In the more general sense, my point is that a deeper awareness of the history of the discipline could have helped the critical researchers of those days to recognize that the argument about the reign of a “positivist orthodoxy”, which was imported from the discussions in sociology, never held true for the study of international relations in any way comparable to sociology. In 1989 the empiricist (positivist) ideal had already been largely given up and replaced with the recognition that scientific rationality is a norm of the research community. This “sociological” wisdom had emerged from the Kuhnian wave of discussions and was convenient in the epistemic void it had left behind. By the mid 1980s, the “interparadigm debate” had confirmed the identity of the field as mutually contending perspectives (presented as theory frameworks) on the  empirical world. Because the epistemic bases of this contention were also contested, the threat of “orthodoxy” lay in the reliance on convention in the research community. Concepts and frameworks become so predominant that they, a priori and as “concept labels”, defined research problems. Such predominance of the concept is even manifest in the identity of the field as a series of established debates and schools, “named” with capital letters, e.g. Neorealism or Neoliberalism. In individual research, the predominance of the concept means that research problems represent (symbolize) schools and approaches rather than emerge from the researcher’s reflections and encounters with the domain of study. “Post-positivism” arguably meant to critique all this; but it was an unhappy choice of term.

In hindsight, it is easy to notice that the inspiration which generated the new wave of criticism in 1989 arose through the disciplinary connection which also previously, then in the form of the scientific study of behavior, had shown the way for International Studies. The positivist idea about “unified science” appeared in a new guise when sociology, now turned into social theory, once again was looked at as the source of development. This background convention explains why it mattered so little to ask how the claim about “positivist orthodoxy” applied to the historical body of research in our field, and why it, consequently, was not clear if positivism was used as a metaphor of unreflective attitudes or as an argument about methodology.
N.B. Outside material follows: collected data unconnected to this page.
O 1.034 0.885 7.479
O 1.971 3.436 7.627
H 6.892 8.544 7.691
O 1.544 9.102 7.87
O 9.528 8.735 8.066
Hf 3.057 7.979 8.209
H 4.377 10.627 8.22
O 2.018 6.307 8.3
O 4.565 9.685 8.312
O 6.901 8.257 8.61
Hf -0.088 9.996 8.559
O 10.165 4.413 8.75
Hf 2.333 1.742 8.914
O 4.261 1.958 8.916
Hf 1.026 4.792 8.981
H 6.879 6.044 8.958
O 9.872 0.572 9.287
O 6.962 5.309 9.578
O 7.571 2.533 9.751
Hf 8.725 8.243 9.782
O 1.72 0.124 9.932
Hf 5.617 9.168 10.042
O 1.548 3.061 10.13
Hf 8.717 4.309 10.109
O 3.958 7.954 10.117
Hf 5.618 2.347 10.356
O 9.403 6.454 10.389
O 10.53 9.066 10.431
O 5.564 0.263 10.567
Hf 8.797 1.012 10.78
O 7.66 9.826 10.836
O 0.983 5.385 10.872
O 5.046 4.194 10.951
O 6.887 7.56 10.973
O 9.74 2.813 11.216
Hf 6.206 5.764 11.69
O 1.466 8.172 11.661
Hf 0.733 10.249 11.7
Hf -0.152 6.857 11.828
Hf 0.517 3.438 11.92
O 7.726 4.499 11.956
O 4.279 2.079 12.061
O 6.846 1.814 12.203
Hf 3.387 7.977 12.179
O 5.192 9.052 12.168
O 9.951 0.167 12.267
O 0.978 1.475 12.337
O 4.173 6.116 12.328
Hf 5.166 0.305 12.642
O 10.289 5.038 12.587
O 2.791 10.18 12.555
Hf 4.03 4.002 12.776
O 9.407 8.096 12.807
Hf 7.383 8.685 12.755
O 2.087 3.878 13.145
O 6.757 6.87 13.471
O 6.704 10.454 13.487
Hf 7.476 3.131 13.599
O 5.782 4.276 13.603
O 0.446 9.902 13.729
O 0.409 6.859 13.908
Hf 10.783 1.059 13.985
O -0.074 3.152 14.207
O 3.021 8.108 14.249
O 8.859 1.738 14.286
O 4.452 0.101 14.539
Hf 10.238 5.148 14.571
O 8.285 4.706 14.822
Hf 10.16 8.6 14.759
Hf 2.251 10.083 14.757
H 5.748 4.94 14.904
O 7.91 8.745 14.873
O 6.519 1.869 14.995
O 3.185 5.2 14.997
Hf 7.904 0.146 15.145
O 1.564 1.223 15.062
Hf 1.851 3.321 15.139
O 3.893 2.874 15.232
Hf 7.462 6.653 15.388
Hf 1.931 6.795 15.374
O 9.616 10.516 15.388
O 9.5 6.829 15.597
O 0.745 5.033 15.821
O 5.834 5.376 15.829
O 0.991 8.62 15.862
Hf 4.924 1.354 16.062
O 3.1 10.729 16.706
O 6.6 0.084 16.768
Hf 4.176 4.642 16.781
O 2.351 3.539 17.221
O 2.98 6.44 17.161
O 7.063 7.346 17.195
H 6.16 10.079 17.302
H 2.779 0.032 17.43
H 4.783 8.4 17.379
O 5.085 2.824 17.532
H 1.682 4.101 17.629
H 3.135 6.87 18.007
H 9.403 8.095 18
C 6.641 8.053 18.236
C 5.406 8.606 18.248
H 5.683 3.003 18.285
H 7.215 4.682 18.391
H 8.856 9.74 18.35
O 4.743 5.263 18.638
C 8.995 8.743 18.778
H 2.712 8.807 18.837
H 4.602 10.412 19.089
C 7.678 8.181 19.314
C 6.811 4.411 19.366
C 4.746 9.357 19.364
C 5.519 4.741 19.594
H 9.737 8.822 19.574
H 7.849 7.177 19.716
C 3.376 8.767 19.706
H 8.265 2.942 19.856
H 3.2 3.357 19.928
H 9.383 5.206 19.986
H 3.476 7.723 20.017
H 7.306 8.799 20.132
C 7.769 3.792 20.338
H 5.373 9.36 20.257
H 2.891 9.315 20.516
H 4.454 2.361 20.664
C 3.867 3.274 20.788
C 8.846 4.763 20.829
C 4.785 4.495 20.884
H 4.184 5.387 21.088
H 7.234 3.376 21.195
H 8.399 5.579 21.401
H 9.576 4.259 21.467
H 3.258 3.165 21.688
H 5.483 4.38 21.714

A slab (C12Cl2H34Hf28MoO65), relaxed in r2SCAN+rVV10 with the first 49 atoms held:
142
Lattice="11.0452 0 0 -0.3012 10.8186 0 0 0 30" pbc="T T F"
H 3.936 6.808 6
O 4.147 7.473 6.655
H 0.503 1.544 7.021
H 2.618 3.776 7.005
O 1.034 0.885 7.479
O 1.971 3.436 7.627
H 6.892 8.544 7.691
O 1.544 9.102 7.87
O 9.528 8.735 8.066
Hf 3.057 7.979 8.209
H 4.377 10.627 8.22
O 2.018 6.307 8.3
O 4.565 9.685 8.312
O 6.901 8.257 8.61
Hf -0.088 9.996 8.559
O 10.165 4.413 8.75
Hf 2.333 1.742 8.914
O 4.261 1.958 8.916
Hf 1.026 4.792 8.981
H 6.879 6.044 8.958
O 9.872 0.572 9.287
O 6.962 5.309 9.578
O 7.571 2.533 9.751
Hf 8.725 8.243 9.782
O 1.72 0.124 9.932
Hf 5.617 9.168 10.042
O 1.548 3.061 10.13
Hf 8.717 4.309 10.109
O 3.958 7.954 10.117
Hf 5.618 2.347 10.356
O 9.403 6.454 10.389
O 10.53 9.066 10.431
O 5.564 0.263 10.567
Hf 8.797 1.012 10.78
O 7.66 9.826 10.836
O 0.983 5.385 10.872
O 5.046 4.194 10.951
O 6.887 7.56 10.973
O 9.74 2.813 11.216
Hf 6.206 5.764 11.69
O 1.466 8.172 11.661
Hf 0.733 10.249 11.7
Hf -0.152 6.857 11.828
Hf 0.517 3.438 11.92
O 7.726 4.499 11.956
O 4.279 2.079 12.061
O 6.846 1.814 12.203
Hf 3.387 7.977 12.179
O 5.192 9.052 12.168
O 9.968 0.182 12.258
O 1.003 1.492 12.354
O 4.183 6.137 12.354
Hf 5.171 0.313 12.649
O 10.282 5.048 12.608
O 2.783 10.189 12.574
Hf 4.04 3.945 12.815
O 9.411 8.114 12.816
Hf 7.379 8.684 12.757
O 2.064 4.046 13.132
O 6.795 6.878 13.479
O 6.713 10.461 13.484
Hf 7.461 3.166 13.59
O 5.802 4.366 13.618
O 0.442 9.906 13.733
O 0.413 6.858 13.92
Hf 10.761 1.064 13.986
O -0.057 3.15 14.183
O 8.841 1.772 14.308
O 3.002 8.096 14.254
O 4.478 0.055 14.555
Hf 10.257 5.142 14.596
O 3.848 2.759 14.662
Hf 10.146 8.624 14.753
Hf 2.256 10.091 14.755
O 6.463 1.902 14.934
O 8.296 4.716 14.865
H 5.72 5.045 14.937
O 7.896 8.752 14.901
O 1.532 1.213 15.078
Hf 1.878 3.303 15.057
Hf 7.848 0.194 15.152
O 3.214 5.191 15.164
Hf 7.497 6.701 15.413
Hf 1.9 6.832 15.379
O 9.578 10.535 15.363
O 9.532 6.844 15.608
O 0.797 4.988 15.831
Hf 4.767 1.515 15.946
O 5.808 5.514 15.856
O 0.982 8.627 15.872
O 3.376 -0.001 16.698
O 6.486 0.216 16.727
Hf 4.168 4.879 16.88
O 2.87 3.149 16.979
H 6.369 3.323 17.051
O 5.431 3.151 17.187
O 3.05 6.692 17.183
O 7.124 7.341 17.264
H 6.073 10.241 17.295
H 2.712 0.169 17.374
H 9.418 9.153 17.529
H 2.377 3.147 17.828
H 4.907 8.471 17.861
H 2.871 7.076 18.05
C 6.929 8.171 18.288
H 8.601 10.424 18.444
C 5.728 8.749 18.521
C 9.094 9.451 18.526
O 3.936 4.847 18.939
C 8.158 8.405 19.127
H 9.991 9.575 19.135
H 8.691 7.453 19.195
H 4.866 10.565 19.219
H 8.678 5.139 19.534
Cl 1.354 3.724 19.579
C 5.421 9.713 19.632
H 5.651 2.451 19.852
H 6.346 10.136 20.036
H 7.878 8.695 20.141
O 2.355 6.664 20.316
H 6.796 6.516 20.421
H 3.641 8.724 20.386
Mo 3.069 5.157 20.493
C 8.36 4.959 20.568
H 4.134 2.64 20.736
H 8.385 3.877 20.711
C 6.977 5.493 20.737
C 5.205 2.438 20.848
C 4.592 9.102 20.762
C 5.925 4.835 21.25
H 5.117 8.265 21.227
H 5.279 1.43 21.258
H 10.373 5.276 21.325
O 4.733 5.494 21.275
H 9.348 6.715 21.394
C 9.36 5.63 21.518
H 4.372 9.84 21.538
C 5.89 3.437 21.782
H 6.913 3.114 21.976
Cl 2.335 4.248 22.522
H 9.109 5.412 22.557
H 5.372 3.453 22.745

A slab (C12Cl2H34Hf28MoO65), relaxed in r2SCAN+rVV10 with the first 49 atoms held:
142
Lattice="11.0452 0 0 -0.3012 10.8186 0 0 0 30" pbc="T T F"
H 3.936 6.808 6
O 4.147 7.473 6.655
H 0.503 1.544 7.021
H 2.618 3.776 7.005
O 1.034 0.885 7.479
O 1.971 3.436 7.627
H 6.892 8.544 7.691
O 1.544 9.102 7.87
O 9.528 8.735 8.066
Hf 3.057 7.979 8.209
H 4.377 10.627 8.22
O 2.018 6.307 8.3
O 4.565 9.685 8.312
O 6.901 8.257 8.61
Hf -0.088 9.996 8.559
O 10.165 4.413 8.75
Hf 2.333 1.742 8.914
O 4.261 1.958 8.916
Hf 1.026 4.792 8.981
H 6.879 6.044 8.958
O 9.872 0.572 9.287
O 6.962 5.309 9.578
O 7.571 2.533 9.751
Hf 8.725 8.243 9.782
O 1.72 0.124 9.932
Hf 5.617 9.168 10.042
O 1.548 3.061 10.13
Hf 8.717 4.309 10.109
O 3.958 7.954 10.117
Hf 5.618 2.347 10.356
O 9.403 6.454 10.389
O 10.53 9.066 10.431
O 5.564 0.263 10.567
Hf 8.797 1.012 10.78
O 7.66 9.826 10.836
O 0.983 5.385 10.872
O 5.046 4.194 10.951
O 6.887 7.56 10.973
O 9.74 2.813 11.216
Hf 6.206 5.764 11.69
O 1.466 8.172 11.661
Hf 0.733 10.249 11.7
Hf -0.152 6.857 11.828
Hf 0.517 3.438 11.92
O 7.726 4.499 11.956
O 4.279 2.079 12.061
O 6.846 1.814 12.203
Hf 3.387 7.977 12.179
O 5.192 9.052 12.168
O 9.967 0.181 12.26
O 1.003 1.491 12.354
O 4.183 6.138 12.354
O 10.282 5.048 12.608
O 2.783 10.187 12.576
Hf 5.17 0.314 12.651
Hf 4.041 3.945 12.812
O 9.412 8.114 12.816
Hf 7.379 8.686 12.756
O 2.064 4.052 13.131
O 6.795 6.879 13.478
O 6.71 10.462 13.486
Hf 7.455 3.167 13.592
O 5.8 4.371 13.619
O 0.441 9.905 13.734
O 0.416 6.855 13.92
Hf 10.76 1.063 13.987
O -0.056 3.147 14.18
O 8.839 1.773 14.31
O 3.003 8.093 14.257
O 4.474 0.06 14.556
O 3.847 2.756 14.643
Hf 10.257 5.139 14.596
Hf 10.145 8.625 14.753
Hf 2.256 10.09 14.755
O 6.459 1.906 14.935
O 8.296 4.716 14.867
H 5.71 5.061 14.948
O 7.897 8.753 14.897
O 1.532 1.211 15.077
Hf 1.879 3.301 15.052
Hf 7.844 0.199 15.154
O 3.212 5.182 15.179
Hf 7.499 6.703 15.409
Hf 1.899 6.831 15.381
O 9.576 10.535 15.367
O 9.536 6.844 15.604
O 0.797 4.981 15.833
Hf 4.755 1.526 15.947
O 5.8 5.532 15.865
O 0.98 8.624 15.875
O 6.475 0.221 16.724
O 3.075 10.814 16.7
Hf 4.165 4.875 16.891
O 2.903 3.108 16.959
H 6.381 3.338 17.041
O 5.444 3.162 17.182
O 3.045 6.689 17.189
O 7.155 7.357 17.259
H 6.052 10.236 17.274
H 2.714 0.162 17.378
H 9.26 9.426 17.625
H 4.881 8.412 17.72
H 2.418 3.067 17.813
H 2.882 7.083 18.053
C 6.879 8.176 18.273
C 5.646 8.707 18.439
C 8.912 9.621 18.64
H 8.34 10.553 18.628
O 3.866 4.808 18.939
H 4.871 10.584 19.1
H 8.673 7.557 19.191
C 8.062 8.462 19.16
H 8.561 5.196 19.295
H 9.794 9.772 19.265
C 5.214 9.635 19.534
Cl 1.369 3.496 19.568
H 5.812 2.323 19.769
H 3.205 8.843 19.754
H 7.736 8.672 20.181
H 6.06 9.895 20.176
C 8.273 4.922 20.316
H 6.669 6.454 20.278
H 8.3 3.831 20.36
C 4.075 9.064 20.377
Mo 3.021 4.975 20.529
O 2.223 6.446 20.476
H 4.258 2.486 20.586
C 6.893 5.433 20.575
C 5.327 2.313 20.747
H 4.376 8.135 20.866
H 10.307 5.17 21.043
H 3.754 9.769 21.147
H 5.413 1.314 21.176
C 5.902 4.746 21.161
O 4.693 5.365 21.281
C 9.3 5.502 21.297
H 9.285 6.593 21.28
C 5.952 3.345 21.687
H 6.992 3.08 21.879
H 9.079 5.184 22.317
Cl 2.398 3.909 22.514
H 5.434 3.327 22.649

In the last-mentioned sense positivism, in the form of empiricism, is only a thin strand of discourse on both sides of the North Atlantic. (Rytövuori-Apunen, 2005) Because post-positivism was more a construction of the mind than an argument about a historical discourse, it left a narrow understanding of the field. Surely such excesses of the “celebratory” moment were not Lapid’s alone—and they were yet to come, not least in the joy of “poststructuralist” play with the duality of semantic meaning and the freedom of interpretation assumed in “social construction”.
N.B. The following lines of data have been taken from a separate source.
Relaxed structures: amorphous SiO2/HfO2 with an oxide layer of 50% Al and 50% Ti

Each slab has the added oxide between SiO2 below and HfO2 above. Learned potentials melted, quenched and relaxed it. DFT then relaxed only its middle, for up to 12 steps.

A slab (Al4Hf24O110Si24Ti4), relaxed in r2SCAN:
166
Lattice="10.5 0 0 0 10.5 0 0 0 29" pbc="T T F"
O 9.397 2.346 5.359
O 0.727 4.237 5.392
O 8.346 4.826 5.366
O 1.41 1.772 5.829
Si 9.644 3.925 5.761
O 10.32 10.194 5.85
O 3.377 3.662 6.036
O 6.551 6.678 5.972
Si 10.37 1.303 6.145
Si 1.814 3.294 6.239
O 2.364 9.515 6.354
Si 7.235 5.285 6.482
O 6.019 4.172 6.627
O 4.699 8.564 6.578
Si 0.819 9.331 6.804
O 4.219 6.012 6.897
Si 4.443 4.417 7.02
Si 5.361 7.169 6.964
O 0.429 7.787 7.133
O 9.6 4.135 7.348
Si 3.451 9.07 7.482
O 9.992 1.498 7.726
O 1.483 3.366 7.837
O 7.773 5.666 7.992
O 2.749 7.837 8.32
O 0.869 9.965 8.305
O 4.112 3.984 8.545
Si 0.24 4.218 8.466
Si 1.226 7.245 8.481
O 5.928 7.349 8.492
O 4.053 10.207 8.485
O 0.948 5.666 8.578
Si 10.428 0.563 8.98
Si 7.37 6.81 9.04
O 8.262 8.167 8.98
O 6.606 10.384 9.079
Si 5.124 0.385 9.497
O 5.081 1.997 9.638
O 9.111 10.439 9.749
Si 7.785 9.509 9.774
Si 4.143 3.275 9.947
O 0.064 3.682 9.99
O 0.843 7.743 10.004
O 0.766 1.21 10.167
O 2.665 2.895 10.414
O 7.533 6.127 10.488
Si 1.112 2.667 10.757
O 4.643 4.403 11.004
O 4.813 10.453 10.995
O 5.037 7.021 11.229
O 7.121 8.919 11.178
O 2.575 6.235 11.338
Si 1.788 7.678 11.319
O 2.857 8.873 11.366
Si 4.104 5.774 11.676
Si 7.904 5.937 12.066
Si 6.056 8.008 12.053
Si 3.924 9.797 12.139
O 1.036 2.633 12.366
O 9.341 6.627 12.383
O 7.912 4.412 12.461
O 0.939 7.937 12.673
O 6.903 6.935 12.918
O 3.195 0.422 13.021
O 5.049 8.921 12.96
O 4.16 5.441 13.283
O 8.505 1.625 13.392
Si 10.023 7.669 13.383
Ti 1.769 1.424 13.564
Al 8.144 3.256 13.722
O 9.248 8.992 13.947
O 0.498 0.351 13.979
Al 9.248 0.319 14.144
O 1.763 4.905 14.322
Si 3.301 5.22 14.606
O 6.845 3.421 14.899
O 10.308 7.001 14.876
O 9.333 4.172 14.967
O 2.245 2.148 15.19
Ti 0.278 5.239 15.349
O 1.739 8.835 15.617
O 3.935 4.038 15.682
O 3.562 6.41 15.676
O 9.105 0.194 15.92
O 7.361 6.388 15.853
O 4.74 1.447 16.002
Si 3.516 2.442 16.121
O 4.972 8.9 16.063
Hf 10.312 8.889 16.146
Hf 7.611 4.395 16.292
Ti 3.218 8.297 16.412
Ti 6.497 7.725 16.683
Al 4.408 5.282 17.031
O 0.707 5.387 17.029
O 7.081 9.512 17.282
Hf 5.323 0.068 17.355
O 8.518 3.149 17.617
O 5.975 4.381 17.602
O 5.184 6.744 17.573
O 3.021 2.369 17.696
O 10.076 7.721 17.682
O 3.26 9.985 17.692
O 0.219 10.111 17.738
Hf 8.812 0.983 17.805
O 2.655 7.505 17.954
O 6.758 1.362 18.087
O 3.201 5.01 18.249
O 0.022 2.019 18.313
O 7.314 7.388 18.306
Hf 1.697 0.819 18.459
Al 1.661 5.921 18.545
Hf 6.292 5.896 19.295
O 5.202 9.675 19.263
Hf 6.642 2.947 19.411
Hf 9.808 3.612 19.435
O 8.769 10.07 19.366
O 1.114 4.491 19.517
O 7.98 4.715 19.536
Hf 3.39 8.645 19.53
Hf 10.371 8.617 19.464
Hf 3.297 3.451 19.598
Hf 7.156 8.945 19.566
O 1.687 9.766 19.79
O 4.879 2.028 19.938
O 1.415 7.162 19.948
O 1.899 1.959 20.05
O 8.463 2.119 20.022
O 5.124 4.463 19.958
O 5.029 7.287 20.094
O 8.635 7.593 20.167
O 3.274 3.264 21.652
O 6.774 3.266 21.653
O 10.268 3.268 21.654
O 3.273 8.516 21.664
O 6.775 8.518 21.665
O 10.266 8.519 21.666
O 3.275 0.737 21.849
O 6.776 0.738 21.852
O 10.275 0.74 21.852
O 3.276 5.991 21.856
O 6.777 5.991 21.857
O 10.276 5.993 21.86
Hf 1.525 1.853 22.135
Hf 5.027 1.852 22.135
Hf 8.525 1.856 22.138
Hf 1.526 7.105 22.149
Hf 5.028 7.104 22.149
Hf 8.525 7.109 22.152
Hf 3.276 4.515 23.238
Hf 6.777 4.515 23.24
Hf 10.276 4.517 23.241
Hf 3.275 9.771 23.244
Hf 6.776 9.77 23.247
Hf 10.274 9.772 23.248
O 1.525 3.223 23.606
O 5.025 3.222 23.607
O 8.524 3.223 23.613
O 1.523 8.476 23.619
O 5.024 8.475 23.621
O 8.523 8.476 23.627
O 1.527 0.418 23.666
O 5.024 0.418 23.667
O 8.526 0.419 23.669
O 1.529 5.663 23.672
O 5.026 5.662 23.671
O 8.527 5.664 23.673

In these developments, early realism was deformed in two ways; first by behavioralist study which, with a strong input from peace research, cast it as mental setup and attitudinal disposition, and second by making it serve legitimization of great power policies. Academic research, at that time occupied with establishing new conventions with the “neo”-prefix, showed little concern about these developments, and the impact of the “traditionalists” remained embedded and invisible to discussants such as Lapid, who made far too sweeping generalizations about the field being “positivist”. Lapid, who in 1989 opened all windows to the future but, with the argument that the new moment was post-positivist, veiled the way back, contributed to maintaining a collective blind spot about a more persistent “orthodoxy”. But, as mentioned, the predicament is not fair to the individual writer. The discourse in our field was not yet receptive for a “practice turn” which could help us see that systematic reconstruction need not be a step towards a new “orthodoxy”, if we remain critical of the predominance of any research convention — and can systematically reconstruct the field in ways that hold to epistemological realism without privileging empiricism (Rytövuori-Apunen, 2014 illustrates this argument with examples).